The attack happened in the Boulder foothills neighborhood of Pine Brook Hills. Wildlife officials confirm the 80-pound dog was killed and taken off by a mountain lion. Neighbord say they're sad, but not surprised.
Pine Brook Hills lives up to its name. There are towering pine trees and a babbling brook gurgling through the large lots. The sounds of birds singing and woodpeckers working on a telephone pole fill the air. But now the serenity seems a little bit more scary after Friday morning's mountain lion attack.
The Homeowners' Association notified residents by email about the attack. Most are taking it in stride. Out for an afternoon walk, Jane Holzman said, "We chose to live up here with the animals and we hafve to take the precautions that we need to, to protect pets and kids." She says she loves living so close to nature, even though it's come right up to the window on occasion. "We've had a bear on our deck take a bird feeder and glug, glug, glug right outside of our bedroom window but we haven't seen the mountain lions."
Other residents have and they'd like to see all the area's mountain lions killed or be relocated. The President of the Homeowner's Association, Tim Triggs says the animal had been spotted in the area for several days before the attack on High View Lane.
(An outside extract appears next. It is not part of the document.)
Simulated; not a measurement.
{"formula": "Ba2TaO4", "space_group": "I4/mmm", "property": "shifts of the vibrations at Γ with pressure", "method": {"name": "harmonic modes at Γ, from force constants by perturbation theory in r²SCAN, in cells with 2% less and more volume, with the shape and atoms relaxed", "program": "The DFT code, with our own scripts for the modes and their slopes", "known_error": "In our only test on a metal, Sb, the slope was nearly twice the measured one, while in 14 insulators without moments, half of 62 measured slopes, all under 10 cm⁻¹ per GPa, were met within 0.4."}, "notes": ["A Grüneisen parameter is −d ln ν/d ln V, and a slope is that times the frequency over the bulk modulus, both at zero pressure and 0 K.", "In our tests, two codes' Grüneisen parameters differed by up to 0.15 for lines above 170 cm⁻¹, and mostly by up to 0.4 for those from 90 to 150, and none under 90 was compared. For a line near 90 cm⁻¹ that pressure softens fast, they were −5.9 and −4.4.", "In our tests on 20 non-magnetic metals in r²SCAN, 1.5 times the k-points along each axis changed the highest line's Grüneisen parameter by 3% or less in 18, and by 10 and 14% in the other two.", "The k-points can move a metal's low modes far: in our tests a denser mesh raised one by half in one metal, and made a large imaginary one real in another.", "The values leave out spin–orbit coupling."], "caution": "Some of these results are doubtful; see the notes after them.", "structure": {"cell": {"a": 4.086, "c": 13.428}, "sites": [["Ba", "4e", 0, 0, 0.3507], ["Ta", "2a", 0, 0, 0], ["O", "4c", 0, 0.5, 0], ["O", "4e", 0, 0, 0.1507]], "relaxed_in": "r²SCAN", "starting_structure": "a calculated one from the Alexandria database"}, "values": {"highest_mode_slope_cm-1_per_GPa": 9.3, "highest_mode_gruneisen_parameter": 2.14, "least_gruneisen_parameter_of_modes_from_50_cm-1": 0.49, "modes": [{"frequency_cm-1": 93, "symmetry": "Eg", "allowed_in": "Raman", "gruneisen_parameter": 1.8, "slope_cm-1_per_GPa": 1.3, "kinetic_energy_and_motion": "Ba 99%"}, {"frequency_cm-1": 122, "symmetry": "Eu", "allowed_in": "infrared", "gruneisen_parameter": 1.9, "slope_cm-1_per_GPa": 1.9, "kinetic_energy_and_motion": "Ba 47%, Ta 45%"}, {"frequency_cm-1": 126, "symmetry": "A1g", "allowed_in": "Raman", "gruneisen_parameter": 2.0, "slope_cm-1_per_GPa": 2.0, "kinetic_energy_and_motion": "Ba 100%"}, {"frequency_cm-1": 142, "symmetry": "A2u", "allowed_in": "infrared", "gruneisen_parameter": 3.0, "slope_cm-1_per_GPa": 3.5, "kinetic_energy_and_motion": "Ba 47%, Ta 41%"}, {"frequency_cm-1": 224, "symmetry": "Eu", "allowed_in": "infrared", "gruneisen_parameter": 1.51, "slope_cm-1_per_GPa": 2.7, "kinetic_energy_and_motion": "O 90%"}, {"frequency_cm-1": 228, "symmetry": "Eg", "allowed_in": "Raman", "gruneisen_parameter": 0.82, "slope_cm-1_per_GPa": 1.5, "kinetic_energy_and_motion": "O 99%"}, {"frequency_cm-1": 316, "symmetry": "B2u", "allowed_in": "neither Raman nor infrared", "gruneisen_parameter": 0.56, "slope_cm-1_per_GPa": 1.4, "kinetic_energy_and_motion": "O 100%"}, {"frequency_cm-1": 361, "symmetry": "A2u", "allowed_in": "infrared", "gruneisen_parameter": 0.49, "slope_cm-1_per_GPa": 1.4, "kinetic_energy_and_motion": "O 76%, Ta 24%"}, {"frequency_cm-1": 364, "symmetry": "Eu", "allowed_in": "infrared", "gruneisen_parameter": 0.84, "slope_cm-1_per_GPa": 2.5, "kinetic_energy_and_motion": "O 91%"}, {"frequency_cm-1": 463, "symmetry": "A2u", "allowed_in": "infrared", "gruneisen_parameter": 1.34, "slope_cm-1_per_GPa": 5.0, "kinetic_energy_and_motion": "O 100%; stretches Ta–O"}, {"frequency_cm-1": 489, "symmetry": "A1g", "allowed_in": "Raman", "gruneisen_parameter": 1.33, "slope_cm-1_per_GPa": 5.2, "kinetic_energy_and_motion": "O 100%; stretches Ta–O"}, {"frequency_cm-1": 543, "symmetry": "Eu", "allowed_in": "infrared", "gruneisen_parameter": 2.14, "slope_cm-1_per_GPa": 9.3, "kinetic_energy_and_motion": "O 98%; stretches Ta–O"}], "bulk_modulus_GPa": 124, "percent_change_of_axes_for_1_percent_of_volume": {"a": 0.3, "c": 0.39}}, "ground_state": {"method": "r²SCAN", "program": "dft", "energy_above_hull_meV_per_atom": 37, "magnetic_order": "none"}, "notes_on_the_results": {"notes": ["If it's really a metal, free electrons largely hide the infrared lines.", "A separate calculation of its harmonic spectrum, by frozen waves, found no imaginary mode at its own wavevectors."]}, "run_times": {"this_property": ["r²SCAN relaxation in a fixed cell, 7 runs (7 atoms, 800 k-points): from 6 s (4 steps) to 9 s (3 steps) on 16 vCPUs, summing to 56 s.", "r²SCAN DFPT Γ-point phonons with their ground state, 3 runs (7 atoms, 800 k-points): 5.4 to 7.7 min each on 16 vCPUs (Intel Xeon), summing to 20 min.", "Together these used 5.6 vCPU-hours."]}}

It happened just a few hours after Boulder County's Parks and Open Space Advisory Committee voted to delay taking part in a mountain lion behavior study. The Division of Wildlife asked them to take part to better understand encounters between the big cats and humans encroaching on their habitats.
Pine Brook Hills residents hope this particular mountain lion is found soon.
Holzman said, "When you encounter an animal that's being aggressive, I think that's the time to relocate it."
Jefferson County has already agreed to take part in that mountain lion study. It will now be at least late April before Boulder County Commissioners decide if they want to participate.